Wednesday, January 26, 2005
trampled grass
it felt weird that monday morning, as i walked through the gates of my secondary school. i was clad in heels and a skirt, instead of in the hideous green uniform all prefects were cursed in - the uniform i had last donned only 2 years ago. that morning, however, i stepped into school not as a geeky, tomboy head prefect, but as a young, bashful replacement teacher.sitting through assembly in front of the podium is an experience i do not want to go through again. 1200 pairs of bleary eyes were transfixed on me, the "new teacher", as if they could see right through my put-on strong face, right down to the nerves that were not holding up well at that moment. some cocked their heads at me, as if they could vaguely recognise my face, their glares reflecting an invisible finger that could not quite place itself on the lost occasion their pupils have laid themselves on me. it was eerily intimidating...i felt myself shiver as i sat down with the other teachers - people who were once my teachers and are now my colleagues.

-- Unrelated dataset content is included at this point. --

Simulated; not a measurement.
{"material": "amorphous SiO₂/largely crystalline HfO₂ with an oxide layer of 50% In and 50% Zr", "family": "dipole layers between amorphous silica and largely crystalline hafnia", "design": {"dopant": "Zr", "codopant": "In", "share": 50}, "added_cations_1e14_per_cm2": {"In": 3.63, "Zr": 3.63}, "method": "Learned potentials made this structure. NEP89 quenched the two films, and PET-MAD relaxed them, and then, with every mass set to 25 u, melted the middle of the stack at 5000 K, held it at 3200 K for 4.5 ps, cooled it to 1400 K in 9 ps and then to 100 K, and relaxed it. r²SCAN at 500 eV (PAW, Γ point, dipole correction) then relaxed it for up to 12 steps, towards 0.12 eV/Å. Atoms tagged 0 stayed where the potentials put them, and those tagged 2 moved as one body. The undoped stacks' and crystalline oxides' values were calculated beforehand in the DFT code, with the same PAW files. A threshold shift is the vacuum step of a blank, which is the same stack with a layer of HfO₂, less this stack's.", "check_against_measurements": "This method missed its check: for six elements, differences between mean shifts were 0.32 V off, where 0.25 was allowed and predicting no change gives 0.44. That supports a large change's direction, and not its size. The other quantities are unchecked. No measured shift was compared for In. No measured shift was compared for Zr.", "limits": "There is no silicon channel, gate metal or fixed charge, and the layer was put at the interface by hand. The potentials have no explicit long-range electrostatics. PET-MAD's energies favour large dipoles more than r²SCAN's do, so it probably exaggerates differences between layers. The slab's free faces can set its gap. The melt's height is fixed by an assumed volume for each oxide, which the added thickness mostly repeats.", "note": "This is one small glass. Its step scatters from glass to glass by 0.6 to 1.2 V, depending on the layer, so only the mean of many is a prediction. A state's shares are as the DFT code divides it among the atoms, and another division would give other shares.", "zero_of_the_shifts": "The blank only adds HfO₂ to HfO₂, which should shift nothing, yet its vacuum step lies 0.26 ± 0.05 V from that of the stack with no layer, for an unknown cause. So the zero of these shifts is unsure by about that much, and those from the blank were mostly more negative than the measured ones. This layer's mean shift is negative from the blank and positive from the stack with no layer, so the calculation doesn't show which way it moves a threshold.", "threshold_shift_of_all_cells_V": {"mean": -0.121, "standard_error": 0.066, "cells": 128, "mean_from_the_stack_with_no_layer": 0.144}, "r2SCAN": {"vacuum_step_hafnia_less_silica_eV": -1.172, "slab_gap_eV": 3.588, "highest_filled_state_shares": {"Si": 0.0, "O": 0.95, "Hf": 0.04, "Zr": 0.0, "In": 0.0}, "lowest_empty_state_shares": {"Si": 0.05, "O": 0.53, "Hf": 0.01, "Zr": 0.04, "In": 0.37}, "threshold_shift_V": -0.356, "largest_force_left_eV_per_angstrom": 0.081, "dopants": {"In": {"effective_coordination_number": 4.68, "oxygen_bond_angstrom": 2.124, "share_of_its_oxygens_on_Si": 0.38, "share_of_its_oxygens_on_Hf": 0.5}, "Zr": {"effective_coordination_number": 5.53, "oxygen_bond_angstrom": 2.113, "share_of_its_oxygens_on_Si": 0.18, "share_of_its_oxygens_on_Hf": 0.77}}, "Si_O_Si_bridges": 44, "oxygens_on_one_Si": 9, "O_O_bonds": 0}, "structure_from_the_learned_potentials": {"cell_angstrom": [10.5, 10.5, 29.0], "elements": "Si O O O O O O O O O Si O Si O O Si Si Si O O O O Si O O O O O Si O O Si O O O Si Si O O O O O O O O Si O Si O O Si Si Si O Si Si Si Si O O Si O O Si O O O Si O O Si O O O Hf Hf Hf O O Hf Hf O O O O Hf O O O Hf O O Hf O O O Hf O O Hf Hf Hf O Hf O O O O Hf O Hf O O O Hf Hf O O O O Hf O Hf O Hf O O O O Hf O O O O O O O Hf O O O O Hf Hf O O O O O O O O O O Zr O O Zr In Zr O In O In In Zr", "tags": "1011111110001011000010010010010011111100010010001011111110001100110001112112111111112222111212121212212112212222211121222121221212221121112112221111111111111111111111", "positions_angstrom": [[4.537, 8.415, 13.617], [1.604, 3.578, 8.534], [8.854, 1.544, 9.732], [2.445, 2.959, 10.883], [6.125, 8.127, 13.88], [8.341, 9.531, 9.564], [7.994, 3.413, 11.581], [5.941, 4.953, 10.463], [4.387, 8.035, 12.069], [5.848, 6.997, 8.897], [1.526, 3.075, 7.001], [8.261, 9.441, 5.27], [9.153, 2.411, 11.046], [1.726, 1.472, 6.936], [7.73, 8.007, 11.788], [8.954, 8.414, 10.565], [8.939, 3.014, 5.916], [4.393, 4.19, 6.943], [9.164, 0.213, 7.393], [5.529, 4.785, 5.885], [2.556, 0.766, 9.375], [5.599, 0.946, 6.099], [9.341, 0.075, 5.775], [0.434, 10.09, 13.812], [7.541, 5.536, 7.454], [2.897, 3.779, 6.338], [4.043, 0.895, 11.491], [0.413, 10.182, 5.514], [8.28, 0.438, 8.714], [1.884, 7.46, 11.901], [4.138, 5.215, 8.176], [7.196, 8.347, 5.902], [10.391, 3.294, 10.594], [6.384, 10.264, 12.324], [9.694, 9.408, 11.768], [0.021, 0.156, 12.353], [2.9, 9.824, 8.737], [5.386, 1.895, 13.485], [1.435, 9.415, 7.754], [3.192, 10.084, 5.865], [8.231, 4.339, 5.213], [9.519, 1.456, 12.329], [5.116, 2.912, 7.639], [6.744, 0.899, 8.428], [8.25, 6.836, 9.78], [7.1, 5.345, 5.895], [7.702, 2.66, 6.94], [7.386, 6.855, 8.398], [3.033, 8.728, 9.877], [7.171, 6.848, 5.214], [1.309, 3.845, 10.102], [4.948, 5.775, 9.49], [2.621, 1.341, 10.877], [4.166, 9.985, 13.702], [3.232, 7.632, 11.029], [7.198, 9.019, 12.976], [4.988, 0.552, 12.75], [1.708, 10.411, 6.497], [7.702, 8.119, 7.432], [9.097, 1.572, 5.124], [4.311, 6.195, 15.66], [7.284, 5.141, 13.6], [4.488, 10.1, 8.094], [6.295, 1.896, 7.237], [10.409, 7.702, 10.197], [1.391, 0.632, 11.65], [5.653, 8.899, 5.92], [4.717, 10.113, 6.485], [10.487, 3.394, 6.427], [1.158, 5.389, 10.551], [0.567, 6.708, 11.294], [3.693, 6.265, 10.372], [4.716, 6.057, 23.875], [3.663, 6.331, 19.74], [5.239, 6.006, 18.428], [6.155, 9.56, 22.349], [10.318, 2.808, 17.572], [6.42, 7.711, 18.069], [1.367, 4.356, 18.043], [7.279, 0.697, 19.739], [2.414, 7.937, 19.735], [6.912, 4.791, 17.887], [6.614, 2.604, 20.266], [3.353, 9.544, 18.935], [2.275, 6.059, 23.824], [0.905, 2.559, 22.344], [9.967, 9.558, 23.875], [5.04, 0.81, 22.058], [8.379, 1.937, 18.289], [3.324, 3.151, 16.759], [5.535, 9.54, 16.061], [10.289, 7.809, 22.061], [4.331, 0.137, 17.265], [5.042, 7.808, 22.062], [6.122, 0.746, 18.098], [10.291, 4.31, 22.059], [2.019, 8.032, 16.285], [2.275, 2.559, 23.817], [8.728, 9.722, 19.664], [8.821, 4.307, 23.452], [6.158, 2.558, 22.354], [7.705, 4.281, 19.734], [9.967, 6.058, 23.875], [7.076, 8.369, 16.168], [2.669, 9.925, 16.175], [5.041, 4.307, 22.061], [2.316, 0.806, 21.862], [9.602, 3.917, 19.203], [0.906, 6.06, 22.349], [2.275, 9.562, 23.822], [3.568, 4.306, 23.45], [7.526, 2.561, 23.831], [7.569, 4.304, 21.868], [8.144, 9.896, 16.844], [2.48, 4.469, 19.709], [10.224, 5.874, 18.561], [7.568, 0.814, 21.868], [1.512, 2.645, 20.224], [7.568, 7.808, 21.867], [4.716, 9.558, 23.873], [3.569, 0.807, 23.447], [1.509, 2.474, 16.194], [6.155, 6.057, 22.351], [5.913, 6.285, 15.956], [3.57, 7.807, 23.451], [7.525, 9.562, 23.822], [6.31, 9.5, 20.285], [2.318, 4.31, 21.863], [1.118, 6.018, 20.17], [8.82, 7.808, 23.451], [9.969, 2.557, 23.872], [10.289, 0.808, 22.057], [7.317, 3.104, 15.438], [9.495, 4.708, 16.789], [4.716, 2.556, 23.876], [3.236, 1.637, 18.322], [3.683, 6.849, 17.038], [2.026, 0.765, 19.63], [7.526, 6.06, 23.824], [8.804, 6.088, 20.01], [6.301, 5.979, 20.167], [2.318, 7.808, 21.867], [0.906, 9.559, 22.347], [8.821, 0.808, 23.452], [4.56, 1.798, 16.148], [9.524, 1.652, 16.042], [9.982, 6.57, 12.515], [9.094, 7.54, 18.08], [8.24, 9.33, 14.155], [1.09, 9.477, 20.233], [3.763, 7.383, 14.617], [4.082, 4.234, 18.38], [1.25, 7.534, 18.098], [3.817, 4.7, 15.463], [7.712, 7.87, 19.695], [8.516, 6.987, 15.307], [0.193, 9.103, 16.137], [9.972, 7.956, 14.204], [6.892, 3.148, 13.353], [7.745, 5.074, 15.855], [1.063, 7.057, 14.903], [9.968, 9.482, 18.049], [0.521, 0.856, 18.258], [0.871, 0.576, 15.605], [7.543, 5.684, 11.574], [7.535, 1.337, 16.6]]}, "structure_after_r2SCAN": {"cell_angstrom": [10.5, 10.5, 29.0], "elements": "Si O O O O O O O O O Si O Si O O Si Si Si O O O O Si O O O O O Si O O Si O O O Si Si O O O O O O O O Si O Si O O Si Si Si O Si Si Si Si O O Si O O Si O O O Si O O Si O O O Hf Hf Hf O O Hf Hf O O O O Hf O O O Hf O O Hf O O O Hf O O Hf Hf Hf O Hf O O O O Hf O Hf O O O Hf Hf O O O O Hf O Hf O Hf O O O O Hf O O O O O O O Hf O O O O Hf Hf O O O O O O O O O O Zr O O Zr In Zr O In O In In Zr", "tags": "1011111110001011000010010010010011111100010010001011111110001100110001112112111111112222111212121212212112212222211121222121221212221121112112221111111111111111111111", "positions_angstrom": [[4.617, 8.514, 13.525], [1.604, 3.578, 8.534], [8.868, 1.567, 9.702], [2.535, 3.004, 10.837], [6.202, 8.227, 13.8], [8.365, 9.537, 9.543], [8.053, 3.449, 11.549], [5.997, 4.941, 10.429], [4.456, 8.1, 11.987], [5.848, 6.997, 8.897], [1.526, 3.075, 7.001], [8.261, 9.441, 5.27], [9.19, 2.424, 11.018], [1.726, 1.472, 6.936], [7.835, 8.074, 11.745], [9.034, 8.447, 10.529], [8.939, 3.014, 5.916], [4.393, 4.19, 6.943], [9.164, 0.213, 7.393], [5.529, 4.785, 5.885], [2.538, 0.746, 9.364], [5.599, 0.946, 6.099], [9.341, 0.075, 5.775], [0.496, 10.141, 13.767], [7.541, 5.536, 7.454], [2.897, 3.779, 6.338], [4.146, 0.95, 11.365], [0.413, 10.182, 5.514], [8.28, 0.438, 8.714], [1.936, 7.478, 11.875], [4.138, 5.215, 8.176], [7.196, 8.347, 5.902], [10.453, 3.277, 10.592], [6.47, 10.337, 12.22], [9.842, 9.458, 11.661], [0.105, 0.21, 12.307], [2.899, 9.811, 8.722], [5.453, 1.96, 13.394], [1.435, 9.415, 7.754], [3.192, 10.084, 5.865], [8.231, 4.339, 5.213], [9.559, 1.468, 12.294], [5.116, 2.912, 7.639], [6.744, 0.899, 8.428], [8.282, 6.841, 9.753], [7.1, 5.345, 5.895], [7.702, 2.66, 6.94], [7.386, 6.855, 8.398], [3.045, 8.671, 9.811], [7.171, 6.848, 5.214], [1.35, 3.859, 10.1], [4.972, 5.756, 9.487], [2.692, 1.386, 10.831], [4.245, 10.078, 13.591], [3.282, 7.629, 11.0], [7.282, 9.107, 12.896], [5.078, 0.626, 12.635], [1.708, 10.411, 6.497], [7.702, 8.119, 7.432], [9.097, 1.572, 5.124], [4.38, 6.326, 15.569], [7.331, 5.25, 13.53], [4.488, 10.1, 8.094], [6.295, 1.896, 7.237], [10.452, 7.685, 10.148], [1.497, 0.721, 11.685], [5.653, 8.899, 5.92], [4.717, 10.113, 6.485], [10.487, 3.394, 6.427], [1.192, 5.399, 10.542], [0.617, 6.727, 11.274], [3.737, 6.232, 10.406], [4.805, 6.236, 23.785], [3.745, 6.51, 19.646], [5.308, 6.156, 18.34], [6.244, 9.739, 22.259], [10.41, 2.964, 17.497], [6.492, 7.853, 17.988], [1.454, 4.512, 17.96], [7.338, 0.874, 19.638], [2.489, 8.107, 19.644], [6.997, 4.944, 17.802], [6.688, 2.783, 20.17], [3.423, 9.699, 18.825], [2.363, 6.238, 23.734], [0.994, 2.738, 22.254], [10.056, 9.738, 23.785], [5.129, 0.989, 21.968], [8.495, 2.056, 18.215], [3.38, 3.302, 16.679], [5.56, 9.623, 15.988], [10.378, 7.988, 21.971], [4.395, 0.3, 17.152], [5.13, 7.987, 21.972], [6.203, 0.914, 17.972], [10.379, 4.489, 21.969], [2.096, 8.174, 16.205], [2.363, 2.739, 23.727], [8.782, 9.901, 19.556], [8.91, 4.487, 23.362], [6.247, 2.738, 22.264], [7.78, 4.465, 19.661], [10.056, 6.238, 23.785], [7.12, 8.494, 16.085], [2.729, 10.077, 16.082], [5.129, 4.487, 21.971], [2.405, 0.986, 21.772], [9.665, 4.094, 19.109], [0.995, 6.239, 22.259], [2.364, 9.742, 23.732], [3.657, 4.486, 23.36], [7.614, 2.741, 23.741], [7.657, 4.484, 21.778], [8.202, 10.026, 16.722], [2.558, 4.647, 19.62], [10.292, 6.042, 18.48], [7.657, 0.993, 21.778], [1.579, 2.813, 20.12], [7.656, 7.988, 21.777], [4.804, 9.737, 23.783], [3.657, 0.986, 23.357], [1.576, 2.627, 16.11], [6.244, 6.237, 22.261], [5.978, 6.414, 15.875], [3.658, 7.986, 23.361], [7.614, 9.741, 23.732], [6.378, 9.674, 20.187], [2.407, 4.49, 21.773], [1.2, 6.191, 20.082], [8.909, 7.987, 23.361], [10.058, 2.737, 23.782], [10.378, 0.987, 21.967], [7.386, 3.226, 15.355], [9.573, 4.847, 16.696], [4.805, 2.735, 23.786], [3.32, 1.799, 18.236], [3.755, 6.979, 16.944], [2.108, 0.934, 19.538], [7.614, 6.239, 23.734], [8.887, 6.263, 19.934], [6.381, 6.142, 20.077], [2.407, 7.988, 21.777], [0.994, 9.738, 22.257], [8.91, 0.988, 23.362], [4.574, 1.941, 16.016], [9.622, 1.794, 15.955], [10.035, 6.618, 12.492], [9.171, 7.711, 18.008], [8.327, 9.444, 14.058], [1.172, 9.649, 20.142], [3.828, 7.506, 14.53], [4.157, 4.389, 18.304], [1.337, 7.674, 18.012], [3.888, 4.832, 15.37], [7.777, 8.042, 19.61], [8.578, 7.105, 15.251], [0.265, 9.226, 16.063], [10.042, 8.049, 14.16], [6.901, 3.271, 13.294], [7.817, 5.194, 15.789], [1.134, 7.164, 14.856], [10.03, 9.654, 17.952], [0.62, 1.006, 18.158], [0.951, 0.713, 15.517], [7.618, 5.718, 11.505], [7.654, 1.474, 16.515]]}, "run_times": ["melt and quench of 2 cells with the learned potential PET-MAD, 64 runs (166 atoms): 2,356 to 4,833 s each on 4 vCPUs (AMD EPYC, Intel Xeon).", "r²SCAN relaxation, 128 runs (166 atoms): 92 to 1,070 s each on 16 vCPUs (AMD EPYC, Intel Xeon).", "HSE06 single point, 4 runs (166 atoms): 469 to 972 s each on 16 vCPUs (AMD EPYC, Intel Xeon)."]}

i have not been in that school for 2 years. yet the annoucements at assembly brought me back to when i was standing with the prefects at the back of the rows, directly opposite to where i was seated on monday. the same notices were read: please hand in your co-curricular activities' forms. do not stand outside the gate. beware of dengue mosquitoes. the prayer asking Allah to forgive our parents, our teachers and ourselves was read in the same drone i remember from years ago. i felt a collective rolling of eyes as the principal of many names stepped up to the podium to deliver her mechanical speech in her squeal of a voice. the sigh of relief as she stepped down was even almost audible.
it all made me feel so...uncomfortable. secondary school was not a place i remembered fondly. those days of standing, wooden at assembly were not missed. in those old, yellow buildings, i first had a crush on a classmate and never fully recoved from the heartbreak of unrequited love. i discovered the true meaning of being back-stabbed, against the background music of patriotic songs and chalky literature. people came and walked the sands of friendship with me, without leaving a single footprint. those who did, often left wrong impressions, impressions that i long to wash away with the sea of time. just sitting there, watching the bored faces of the students, was enough to throw me back into the lines with them, opening the gates and allowing all i hated about secondary school to flood into my hardened heart again.
i forgot i was in a black skirt and not a green one, that morning. it took a jolt from my former add math teacher to bring me back to the present. scanning the fast-dispersing lines again, i initially felt pity for the 1200 nameless faces that passed me by. i pitied them for still living in the sheltered world of secondary school, caring for nothing except recess and, perhaps, good grades. i was once like them, but i had dreamed of something more. something that i have yet to find, 2 years on.
but then it hit me. it isn't them i should direct my pity to. it's to my own sorry arse. i left the noisy hallways with nothing but bitter memories. in the eyes of my students, i saw nothing but regrets they have yet to feel, betrayals they have yet to cry over, friendships they have yet to disintegrate with their insensitivity. i had hardly changed since i walked through those black gates for what i had thought would be the last time.
i say that i had dreamed of something more. it was all i had done. i dreamed. and dreamed...and did nothing to realise them.
underneath my neatly pressed striped shirt, i'm still wearing the trampled grass of secondary school.